Listen to Death Cab for Cutie Perform "A Movie Script Ending"
They recorded You Can Play These Songs With Chords as a cassette-only release on Bellingham's Elsinor label, with Gibbard and former guitarist Chris Walla handling producing duties on a late-'70s-era 80-8 reel-to-reel tape machine. Still dreaming of the big time, Death Cab used the same machine on 1998's heartfelt Something About Airplanes even as critics and fans alike started saddling them with the dreaded "emo" tag.
"People are writing about your band — I mean, how cool is that?" Walla countered, in the same talk with Under the Radar. "Does it really matter what anybody calls you? Sure, we're an emo band, but we're also a rock band. We're also a twee band. We're also an indie pop band. It doesn't really matter to me at all."
If Death Cab didn't yet have a concrete musical persona, they had even more problems nailing down a regular drummer. (Good's replacement Michael Schorr only lasted through The Photo Album era; Jason McGerr took over before Transatlanticism, and thankfully remains.) Once close knit, they suddenly seemed to be going in opposite directions.
"When we moved to Seattle, everybody kind of disappeared into different corners of the city and it was a very difficult time for the band," Ben Gibbard told MTV in 2011. "It was a time where ... there was the possibility we might break up or stop playing music. So, yeah, it was kind of difficult."
What saved them, beyond those moments when The Photo Album pointed the way toward future triumphs, was a return to the road. "We've played a lot of [these songs] live for so long that we were able to work out a lot of the bugs in the arrangements early on," Gibbard told Under the Radar. "Touring with a lot of those songs [made] it a lot easier to hop in the studio, bang it right out and have it sound a lot more confident."
The songs here, like the band itself, has continued to mature through live performances. The Photo Album, though it failed to chart, provides the first clear inklings of where Death Cab for Cutie will go on the gold-selling Transatlanticism and into a string of consecutive Top 10 Billboard hits beginning with 2005's Plans.

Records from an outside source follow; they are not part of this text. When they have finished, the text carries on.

Relaxed structures: P6/mmm BaAg5(0001) on Fm-3m Cu(111)

3 cells of BaAg5(0001) on 16 of Cu(111), with [01-10] along [10-1]; the film is strained by +0.1% and +0.1% in the plane and +0.1% along its normal. The learned potential PET-MAD placed the film on the substrate, for up to three pairs of terminations. DFT then relaxed up to 6 Å on each side of the interface, with the rest of the substrate held and the rest of the film rigid, and the same atoms of each slab alone.

The interface (45 Ag, 9 Ba and 96 Cu atoms), relaxed in r2SCAN+rVV10:
150
Lattice="10.0957 0 0 -5.0479 8.7432 0 0 0 38.4" pbc="T T F"
Cu 1.262 0.724 7.257
Cu 3.787 0.724 7.257
Cu 6.31 0.724 7.257
Cu 8.834 0.724 7.257
Cu 0.001 2.909 7.257
Cu 2.524 2.909 7.257
Cu 5.048 2.909 7.257
Cu 7.572 2.909 7.257
Cu -1.261 5.095 7.257
Cu 1.262 5.095 7.257
Cu 3.786 5.095 7.257
Cu 6.31 5.095 7.257
Cu -2.523 7.281 7.257
Cu 0.001 7.281 7.257
Cu 2.525 7.281 7.257
Cu 5.048 7.281 7.257
Cu 0 1.452 9.285
Cu 2.524 1.452 9.285
Cu 5.048 1.452 9.285
Cu 7.572 1.452 9.285
Cu -1.262 3.638 9.285
Cu 1.262 3.638 9.285
Cu 3.786 3.638 9.285
Cu 6.31 3.638 9.285
Cu -2.524 5.824 9.285
Cu 0 5.824 9.285
Cu 2.524 5.824 9.285
Cu 5.048 5.824 9.285
Cu -3.786 8.009 9.285
Cu -1.262 8.009 9.285
Cu 1.262 8.009 9.285
Cu 3.786 8.009 9.285
Cu 0.005 0.002 11.318
Cu 2.529 0.002 11.318
Cu 5.053 0.002 11.318
Cu 7.577 0.002 11.318
Cu -1.257 2.188 11.318
Cu 1.267 2.188 11.318
Cu 3.791 2.188 11.318
Cu 6.315 2.188 11.318
Cu -2.519 4.374 11.318
Cu 0.005 4.374 11.318
Cu 2.529 4.374 11.318
Cu 5.053 4.374 11.318
Cu -3.781 6.559 11.318
Cu -1.257 6.559 11.318
Cu 1.267 6.559 11.318
Cu 3.791 6.559 11.318
Cu 6.319 5.093 13.35
Cu 1.277 0.731 13.369
Cu 3.8 0.732 13.383
Cu 6.311 0.731 13.386
Cu 8.836 0.732 13.353
Cu 0.012 2.913 13.355
Cu 2.541 2.91 13.364
Cu 5.056 2.909 13.382
Cu 7.58 2.912 13.364
Cu -1.252 5.104 13.354
Cu 1.27 5.1 13.359
Cu 3.788 5.096 13.361
Cu -2.509 7.294 13.371
Cu 0.008 7.295 13.372
Cu 2.526 7.286 13.368
Cu 5.066 7.292 13.35
Cu 0.007 1.438 15.393
Cu 2.565 1.442 15.437
Cu 7.588 1.457 15.426
Cu -1.226 3.646 15.393
Cu 1.306 3.627 15.392
Cu 3.812 3.639 15.433
Cu 6.351 3.615 15.422
Cu -2.515 5.808 15.39
Cu 0.031 5.835 15.4
Cu 2.522 5.807 15.415
Cu 5.078 5.826 15.366
Cu -3.739 8.02 15.428
Cu 3.823 8.005 15.378
Cu 5.077 1.449 15.489
Cu -1.227 8.02 15.45
Cu 1.29 8.004 15.453
Cu 7.687 0.013 17.411
Cu 1.231 2.136 17.373
Cu -1.248 2.232 17.431
Cu 0.099 4.387 17.379
Cu 5.144 4.402 17.389
Cu -1.287 6.496 17.38
Cu 3.77 6.509 17.352
Cu -3.785 6.592 17.431
Cu 3.782 2.243 17.505
Cu -2.473 4.335 17.461
Cu 2.548 4.367 17.529
Cu -4.997 8.709 17.464
Cu 0.051 8.698 17.545
Cu 2.58 0.003 17.568
Cu 6.328 2.163 17.579
Cu 1.286 6.557 17.556
Ag 4.325 1.155 19.749
Ag 9.385 1.151 19.696
Ag 1.833 2.684 19.725
Ag -0.836 4.009 19.692
Ag 4.284 4.077 19.716
Ag 6.851 5.493 19.699
Ag -0.679 7.014 19.73
Ag 4.465 7.068 19.693
Ag 1.772 8.445 19.734
Ba 1.805 5.55 21.572
Ba 6.834 2.61 21.677
Ba -3.223 8.465 21.654
Ag 0.112 2.622 21.972
Ag 3.486 2.647 22.007
Ag -1.553 5.54 21.972
Ag 5.159 5.538 21.973
Ag 0.117 8.437 22.018
Ag 3.502 8.454 21.976
Ag 4.323 1.17 24.236
Ag 9.376 1.17 24.226
Ag 1.795 2.639 24.228
Ag -0.729 4.077 24.223
Ag 4.327 4.093 24.233
Ag 6.851 5.537 24.221
Ag -0.723 6.986 24.234
Ag 4.338 7.003 24.224
Ag 1.813 8.445 24.23
Ag 0.121 2.626 26.497
Ag 3.486 2.626 26.497
Ba 6.851 2.626 26.497
Ag -1.562 5.541 26.497
Ba 1.803 5.541 26.497
Ag 5.169 5.541 26.497
Ba -3.245 8.455 26.497
Ag 0.121 8.455 26.497
Ag 3.486 8.455 26.497
Ag 4.328 1.171 28.766
Ag 9.379 1.167 28.767
Ag 1.805 2.632 28.769
Ag -0.72 4.086 28.766
Ag 4.331 4.081 28.767
Ag 6.853 5.547 28.769
Ag -0.717 6.995 28.767
Ag 4.328 7 28.766
Ag 1.805 8.461 28.769
Ag 0.117 2.639 31.03
Ag 3.482 2.628 31.042
Ag -1.566 5.543 31.042
Ag 5.165 5.554 31.03
Ag 0.117 8.468 31.03
Ag 3.482 8.457 31.042
Ba 6.849 2.633 31.216
Ba 1.801 5.547 31.216
Ba -3.247 8.462 31.216

The strained slab of P6/mmm BaAg5(0001) alone (45 Ag and 9 Ba atoms), relaxed in r2SCAN+rVV10:
54
Lattice="10.0957 0 0 -5.0479 8.7432 0 0 0 25.6" pbc="T T F"
Ag 4.321 1.173 7.061
Ag 9.369 1.173 7.061
Ag 1.797 2.631 7.061
Ag -0.727 4.087 7.061
Ag 4.321 4.088 7.061
Ag 6.845 5.545 7.061
Ag -0.727 7.002 7.061
Ag 4.321 7.002 7.061
Ag 1.797 8.459 7.061
Ba 6.845 2.63 9.075
Ba 1.797 5.545 9.075
Ba -3.251 8.459 9.075
Ag 0.113 2.628 9.304
Ag 3.481 2.632 9.303
Ag -1.567 5.546 9.303
Ag 5.161 5.542 9.304
Ag 0.113 8.456 9.304
Ag 3.481 8.46 9.303
Ag 4.323 1.172 11.542
Ag 9.37 1.172 11.54
Ag 1.799 2.63 11.542
Ag -0.725 4.087 11.542
Ag 4.323 4.087 11.54
Ag 6.847 5.544 11.542
Ag -0.725 7.001 11.54
Ag 4.323 7.001 11.542
Ag 1.799 8.459 11.542
Ag 0.118 2.628 13.822
Ag 3.483 2.628 13.822
Ba 6.848 2.628 13.822
Ag -1.565 5.543 13.822
Ba 1.801 5.543 13.822
Ag 5.166 5.543 13.822
Ba -3.247 8.457 13.822
Ag 0.118 8.457 13.822
Ag 3.483 8.457 13.822
Ag 4.325 1.173 16.092
Ag 9.376 1.169 16.093
Ag 1.802 2.635 16.094
Ag -0.723 4.088 16.092
Ag 4.328 4.083 16.093
Ag 6.85 5.549 16.094
Ag -0.72 6.997 16.093
Ag 4.325 7.002 16.092
Ag 1.802 8.463 16.094
Ag 0.114 2.642 18.355
Ag 3.479 2.63 18.367
Ag -1.569 5.545 18.367
Ag 5.162 5.556 18.355
Ag 0.114 8.47 18.355
Ag 3.479 8.459 18.367
Ba 6.846 2.635 18.541
Ba 1.798 5.55 18.541
Ba -3.25 8.464 18.541

The interface (45 Ag, 9 Ba and 96 Cu atoms), relaxed in r2SCAN+rVV10:
150
Lattice="10.0957 0 0 -5.0479 8.7432 0 0 0 38.4" pbc="T T F"
Cu 1.262 0.724 7.265
Cu 3.787 0.724 7.265
Cu 6.31 0.724 7.265
Cu 8.834 0.724 7.265
Cu 0.001 2.909 7.265
Cu 2.524 2.909 7.265
Cu 5.048 2.909 7.265
Cu 7.572 2.909 7.265
Cu -1.261 5.095 7.265
Cu 1.262 5.095 7.265
Cu 3.786 5.095 7.265
Cu 6.31 5.095 7.265
Cu -2.523 7.281 7.265
Cu 0.001 7.281 7.265
Cu 2.525 7.281 7.265
Cu 5.048 7.281 7.265
Cu 0 1.452 9.293
Cu 2.524 1.452 9.293
Cu 5.048 1.452 9.293
Cu 7.572 1.452 9.293
Cu -1.262 3.638 9.293
Cu 1.262 3.638 9.293
Cu 3.786 3.638 9.293
Cu 6.31 3.638 9.293
Cu -2.524 5.824 9.293
Cu 0 5.824 9.293
Cu 2.524 5.824 9.293
Cu 5.048 5.824 9.293
Cu -3.786 8.009 9.293
Cu -1.262 8.009 9.293
Cu 1.262 8.009 9.293
Cu 3.786 8.009 9.293
Cu 0.005 0.002 11.325
Cu 2.529 0.002 11.325
Cu 5.053 0.002 11.325
Cu 7.577 0.002 11.325
Cu -1.257 2.188 11.325
Cu 1.267 2.188 11.325
Cu 3.791 2.188 11.325
Cu 6.315 2.188 11.325
Cu -2.519 4.374 11.325
Cu 0.005 4.374 11.325
Cu 2.529 4.374 11.325
Cu 5.053 4.374 11.325
Cu -3.781 6.559 11.325
Cu -1.257 6.559 11.325
Cu 1.267 6.559 11.325
Cu 3.791 6.559 11.325
Cu 1.275 0.729 13.344
Cu 8.841 0.729 13.349
Cu 5.058 7.283 13.349
Cu 3.806 0.731 13.379
Cu 6.314 0.731 13.383
Cu 0.01 2.935 13.36
Cu 2.542 2.922 13.379
Cu 5.059 2.916 13.41
Cu 7.576 2.919 13.383
Cu -1.243 5.106 13.386
Cu 1.264 5.107 13.386
Cu 3.793 5.095 13.386
Cu 6.323 5.095 13.386
Cu -2.495 7.276 13.358
Cu 0.012 7.278 13.385
Cu 2.517 7.277 13.366
Cu 0.026 1.484 15.341
Cu -3.727 7.986 15.347
Cu 7.596 1.45 15.408
Cu 2.554 1.451 15.395
Cu -1.242 3.653 15.435
Cu 1.3 3.652 15.43
Cu -2.485 5.809 15.445
Cu 2.539 5.81 15.45
Cu 5.074 5.82 15.416
Cu -1.217 8.01 15.437
Cu 1.27 8.002 15.446
Cu 3.779 7.987 15.354
Cu 5.079 1.448 15.485
Cu 3.814 3.642 15.487
Cu 6.338 3.641 15.489
Cu 0.029 5.826 15.496
Cu -5.014 8.731 17.222
Cu -1.2 2.146 17.417
Cu 1.274 2.144 17.407
Cu -3.761 6.581 17.435
Cu 3.832 6.576 17.439
Cu -2.528 8.738 17.419
Cu 2.591 8.737 17.433
Cu 3.782 2.16 17.504
Cu 6.386 2.162 17.522
Cu 0.04 4.326 17.497
Cu 5.082 4.401 17.548
Cu -1.258 6.577 17.523
Cu 1.327 6.567 17.544
Cu -2.472 4.366 17.572
Cu 2.545 4.355 17.569
Cu 0.031 8.735 17.574
Ag 1.764 2.94 19.77
Ag 8.281 2.897 19.768
Ag 3.324 5.637 19.779
Ag 6.717 5.614 19.774
Ag -1.568 8.593 19.771
Ag 1.569 8.597 19.775
Ba 5.046 8.661 20.088
Ba 5.024 2.78 20.34
Ba -0.028 5.698 20.325
Ag 2.482 1.333 22.103
Ag 7.586 1.326 22.103
Ag -0.02 2.78 22.097
Ag 5.029 5.752 22.119
Ag -2.575 7.193 22.1
Ag 2.533 7.191 22.113
Ag 2.507 4.269 22.173
Ag 7.545 4.261 22.175
Ag -0.016 8.62 22.176
Ag 1.662 2.806 24.397
Ag 8.397 2.788 24.397
Ag 3.345 5.721 24.404
Ag 6.715 5.743 24.401
Ag -1.721 8.629 24.397
Ag 1.681 8.65 24.4
Ba 5.029 2.81 24.543
Ba -0.017 5.723 24.535
Ba 5.028 8.636 24.459
Ag 2.506 1.352 26.684
Ag 7.553 1.352 26.684
Ag -0.018 2.809 26.684
Ag 2.506 4.266 26.684
Ag 7.553 4.266 26.684
Ag 5.03 5.723 26.684
Ag -2.542 7.181 26.684
Ag 2.506 7.181 26.684
Ag -0.018 8.638 26.684
Ag 1.666 2.812 28.933
Ag 8.396 2.815 28.932
Ag 3.349 5.73 28.932
Ag 6.714 5.726 28.933
Ag -1.699 8.644 28.932
Ag 1.666 8.641 28.933
Ba 5.029 2.81 29.082
Ba -0.019 5.724 29.082
Ba 5.029 8.639 29.082
Ag 2.499 1.353 31.177
Ag 7.55 1.356 31.175
Ag -0.022 2.813 31.177
Ag 2.502 4.271 31.175
Ag 7.546 4.267 31.177
Ag 5.026 5.728 31.177
Ag -2.546 7.185 31.175
Ag 2.499 7.181 31.177
Ag -0.022 8.642 31.177

The strained slab of P6/mmm BaAg5(0001) alone (45 Ag and 9 Ba atoms), relaxed in r2SCAN+rVV10:
54
Lattice="10.0957 0 0 -5.0479 8.7432 0 0 0 25.6" pbc="T T F"
Ba 5.031 2.816 7.027
Ba -0.017 5.731 7.019
Ba 5.032 8.646 7.004
Ag 1.653 2.798 7.27
Ag 8.409 2.829 7.262
Ag 6.704 5.716 7.271
Ag 3.357 5.753 7.264
Ag 1.662 8.628 7.269
Ag -1.692 8.663 7.263
Ag 2.508 1.358 9.525
Ag 7.556 1.36 9.521
Ag -0.018 2.816 9.525
Ag 2.509 4.274 9.52
Ag 7.557 4.272 9.523
Ag 5.03 5.73 9.524
Ag -2.539 7.188 9.52
Ag 2.508 7.187 9.526
Ag -0.017 8.645 9.523
Ag 1.665 2.81 11.788
Ba 5.032 2.815 11.779
Ag 8.4 2.819 11.789
Ba -0.015 5.73 11.777
Ag 3.352 5.733 11.789
Ag 6.712 5.724 11.787
Ag -1.695 8.647 11.788
Ag 1.664 8.639 11.788
Ba 5.032 8.644 11.774
Ag 2.509 1.356 14.07
Ag 7.557 1.356 14.07
Ag -0.014 2.813 14.07
Ag 2.51 4.27 14.07
Ag 7.557 4.27 14.07
Ag 5.033 5.728 14.07
Ag -2.538 7.185 14.07
Ag 2.51 7.185 14.07
Ag -0.015 8.642 14.07
Ag 1.67 2.816 16.319
Ag 8.4 2.82 16.319
Ag 3.352 5.734 16.319
Ag 6.718 5.73 16.319
Ag -1.695 8.648 16.319
Ag 1.67 8.645 16.319
Ba 5.033 2.814 16.469
Ba -0.015 5.729 16.469
Ba 5.033 8.643 16.469
Ag 2.502 1.357 18.563
Ag 7.554 1.36 18.562
Ag -0.018 2.817 18.563
Ag 2.506 4.275 18.562
Ag 7.55 4.271 18.563
Ag 5.029 5.732 18.563
Ag -2.542 7.189 18.562
Ag 2.502 7.186 18.563
Ag -0.019 8.646 18.563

"There's a quote from Bob Dylan that I really like: He said the best versions of his songs were never recorded; they were played out on the road somewhere," Gibbard told Cleveland.com in 2012. "When I listen to our older records, there's an element of seeing a high-school photograph of yourself I'm struck by how much a song may have changed – how differently I play it and how differently I sing it compared to five years ago or whatever.

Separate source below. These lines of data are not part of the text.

Hf 3.257 24.117 16.093
Si 3.309 21.332 16.319
Zr 2.017 6.075 16.352
Zr 4.58 10.604 16.431
Si 5.863 24.652 16.451
Si 4.635 5.341 16.621
Zr 1.955 14.5 16.83
Se 1.968 11.322 16.935
Se 4.565 13.487 16.988
Zr 4.571 18.845 17.107
Hf 3.276 1.104 17.399
Si 1.971 19.687 17.381
Zr 0.69 3.075 17.56
Si 0.739 0.384 17.663
Si 3.232 3.788 17.789
Si 3.26 16.645 18.067
Si 5.87 16.622 18.056

A (130) slab (6 Hf, 6 Se, 30 Si and 18 Zr atoms), relaxed in r2SCAN with the first 24 atoms held:
60
Lattice="3.6933 0 0 0 26.3776 0 0 0 27.02" pbc="T T F"
Zr 0.923 19.184 11.548
Se 2.77 11.594 11.805
Zr 2.77 3.05 11.859
Si 2.77 21.506 12.045
Si 0.923 5.219 12.323
Zr 2.77 14.6 12.449
Hf 2.77 24.191 12.62
Si 2.77 8.132 12.946
Si 0.923 16.705 12.899
Hf 0.923 0.646 13.226
Zr 0.923 10.237 13.397
Si 2.77 19.618 13.523
Si 0.923 3.332 13.801
Se 0.923 13.243 14.04
Zr 0.923 21.787 13.987
Zr 2.77 5.653 14.297
Si 0.923 24.473 14.562
Si 0.923 7.753 14.747
Si 2.77 16.314 14.697
Si 2.77 25.971 14.882
Zr 0.923 18.414 15.147
Se 2.77 10.824 15.404
Zr 2.77 2.28 15.457
Si 2.77 20.736 15.644
Si 2.77 17.7 7.657
Zr 0.923 19.876 8.063
Se 2.77 12.466 8.152
Si 2.77 22.086 8.247
Zr 2.77 15.247 9.001
Hf 2.77 25.016 9.102
Si 0.923 17.401 9.267
Si 2.77 8.874 9.468
Hf 0.923 1.306 9.671
Zr 0.923 11.155 9.762
Si 2.77 20.403 9.916
Si 0.923 4.248 10.138
Zr 0.923 22.549 10.308
Se 0.923 13.975 10.512
Zr 2.77 6.415 10.717
Si 0.923 25.218 10.965
Si 0.923 8.561 11.067
Si 2.77 17.059 11.145
Si 2.77 0.368 11.295
Si 0.923 4.482 15.951
Zr 2.77 13.68 16.088
Si 0.923 15.915 16.303
Hf 2.77 23.438 16.254
Si 2.77 7.398 16.637
Hf 0.923 26.224 16.844
Zr 0.923 9.546 16.88
Si 2.77 19.021 17.234
Si 0.923 2.554 17.391
Zr 0.923 21.014 17.514
Se 0.923 12.405 17.705
Zr 2.77 4.869 17.938
Si 0.923 7.174 18.256
Si 0.923 23.662 18.327
Si 2.77 25.157 18.642
Zr 2.77 1.518 18.992
Si 0.923 3.422 19.558
Relaxed structures from a DFT study of S substituting for Co at the Σ11 (113)[1-10] symmetric tilt grain boundary in fluorite CoSi2

They can include metastable forms and reference structures, such as a clean host or a free molecule. Learned potentials proposed many of the starting structures, and made any amorphous part.

A slab (60 Co and 120 Si atoms, net moment 1.9 μB), relaxed in r2SCAN with the first 26 atoms held:
180
Lattice="9.3966 6.233 0 -5.638 6.233 0 0 0 36.9" pbc="T T F"
Si 1.898 6.158 16.86
Si 3.777 12.391 16.86
Si -1.894 6.297 16.988
Si 5.623 6.297 16.988
Co -0.006 2.196 17.152
Co 1.874 8.429 17.152
Si -3.769 4.502 17.34
Si 3.748 4.502 17.34
Si -0.004 4.662 17.339
Si 1.875 10.895 17.339
Co -3.834 6.801 18.39
Co 3.683 6.801 18.39
Co 0.057 6.857 18.439
Co 7.574 6.857 18.439
Si -1.757 2.994 18.504
Si 1.75 2.966 18.503
Si 0.123 9.226 18.504
Si 3.63 9.199 18.503
Si -3.775 4.689 19.567
Si 3.742 4.689 19.567
Si 0.009 4.753 19.599
Si 1.889 10.986 19.599
Si -1.894 6.41 19.857
Si 5.624 6.41 19.857
Si 0.006 0.122 19.954
Si 1.886 6.355 19.954
Si -0.036 3.309 6.498
Si 1.734 9.586 6.483
Co 0.05 5.602 6.804
Co 7.543 5.623 6.83
Co 3.853 5.912 6.838
Si 0.094 7.913 7.218
Si 7.615 7.915 7.216
Si 3.541 8.142 7.173
Si 1.71 1.723 7.257
Si -1.767 6.152 7.947
Si 5.736 6.059 8.032
Si -5.616 6.234 7.963
Si 1.88 6.255 7.987
Co 5.556 8.338 8.203
Co -1.942 8.366 8.236
Co -0.043 2.257 8.616
Co 1.83 8.504 8.618
Si -3.801 4.351 8.672
Si 3.767 4.436 8.676
Si 0.056 4.496 8.749
Si 1.907 10.736 8.776
Si -2.009 2.708 9.574
Si 1.925 2.761 9.602
Si -0.138 8.97 9.588
Si 3.792 8.956 9.622
Co -1.933 4.991 9.859
Co 3.808 11.235 9.935
Co 1.915 5.024 9.961
Co 5.637 4.984 9.993
Si -1.906 7.273 10.322
Si 5.614 7.264 10.331
Si -0.007 0.999 10.446
Si 1.878 7.251 10.455
Si -0.031 5.571 11.109
Si 7.531 5.576 11.148
Si -3.744 5.574 11.166
Si 3.772 5.567 11.187
Co 1.898 1.598 11.604
Co -0.05 7.812 11.594
Co 3.784 7.825 11.617
Co 7.475 7.828 11.591
Si -1.898 3.882 11.937
Si 1.891 3.882 11.97
Si 5.62 3.858 11.995
Si 3.772 10.115 11.961
Si -0.015 2.163 12.788
Si -1.89 8.4 12.832
Si 1.863 8.39 12.793
Si 5.636 8.398 12.835
Co -0.015 4.467 13.103
Co 1.884 10.693 13.129
Co -3.755 4.458 13.168
Co 3.752 4.45 13.194
Si -3.767 6.719 13.613
Si -0.001 6.713 13.609
Si 3.75 6.713 13.621
Si 7.517 6.716 13.609
Si -1.878 5.023 14.344
Si 1.856 5.025 14.338
Si 3.753 11.261 14.341
Si 5.644 5.025 14.35
Co -0.006 1.05 14.87
Co -1.88 7.26 14.88
Co 1.869 7.28 14.874
Co 5.638 7.263 14.886
Si 3.761 3.31 15.143
Si -0.012 3.359 15.055
Si 1.871 9.586 15.067
Si 5.643 9.551 15.131
Si 1.945 1.594 16.056
Si -0.083 7.849 16.077
Si 3.825 7.828 16.057
Si 7.437 7.851 16.075
Co -1.855 3.93 16.398
Co 1.843 3.879 16.381
Co 5.66 3.928 16.401
Co 3.726 10.112 16.382
Co 1.869 4.017 20.519
Co -1.876 4.077 20.499
Co 5.641 4.078 20.5
Co 3.748 10.25 20.517
Si 1.877 1.738 20.764
Si -0.006 8 20.758
Si 3.759 7.971 20.758
Si 7.512 7.999 20.759
Si -0.013 3.452 21.746
Si 3.763 3.461 21.745
Si 1.868 9.688 21.747
Si 5.643 9.691 21.742
Co -1.882 7.416 21.932
Co 1.878 7.413 21.946
Co 5.636 7.414 21.93
Co -0.005 1.179 21.952
Si -1.888 5.171 22.518
Si 1.879 5.162 22.513
Si 5.631 5.171 22.522
Si 3.752 11.396 22.51
Si 3.761 6.847 23.204
Si -3.758 6.854 23.214
Si -0.004 6.856 23.212
Si 7.509 6.859 23.22
Co -3.768 4.593 23.718
Co 0.001 4.597 23.702
Co 3.755 4.596 23.728
Co 1.875 10.835 23.711
Si -0.012 2.299 24.017
Si -1.893 8.526 24.029
Si 1.878 8.536 24.005
Si 5.628 8.52 24.028
Si -1.875 4.011 24.873
Si 1.87 4.006 24.896
Si 5.64 4.032 24.899
Si 3.748 10.244 24.886
Co 1.839 1.721 25.239
Co 3.727 7.937 25.222
Co 0.022 7.978 25.221
Co 7.526 7.964 25.242
Si -3.779 5.711 25.701
Si 0.024 5.726 25.675
Si 3.752 5.698 25.726
Si 7.535 5.721 25.691
Si -1.884 7.371 26.369
Si 5.628 7.408 26.43
Si -0.018 1.169 26.506
Si 1.861 7.41 26.499
Co -1.828 5.147 26.869
Co 1.844 5.14 26.941
Co 5.679 5.173 26.937
Co 3.721 11.358 26.945
Si -1.872 2.87 27.234
Si 0.043 9.112 27.217
Si 3.696 9.062 27.169
Si 1.803 2.852 27.259
Si -3.678 4.649 28.02
Si -0.021 4.527 28.138
Si 3.772 4.563 28.075
Co -1.882 8.547 28.248
Si 1.81 10.783 28.174
Co 5.571 8.631 28.34
Co -0.056 2.276 28.58
Co 1.873 8.533 28.578
Si 0.04 0.058 28.93
Si -1.825 6.308 28.912
Si 1.964 6.281 28.867
Si 5.641 6.369 28.907
Co 3.788 10.21 29.233
Si 1.984 1.792 29.607
Si -0.11 8.092 29.561
Si 7.388 8.057 29.579
Si 3.789 7.93 29.684
Co -3.73 5.728 29.964
Co 3.786 5.678 30.02
Si 3.726 3.405 30.361
Si 5.818 9.773 30.392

"For some people, the album version of, say, 'A Movie Script Ending' is the definitive version. But I've played that song thousands of times now," he added. "To me, the song that I know as 'Movie Script Ending' sounds nothing like the album version. It's maybe a little faster. The dynamics have changed. And I sing it a lot more confidently than I did back then, when I was more shy about my voice."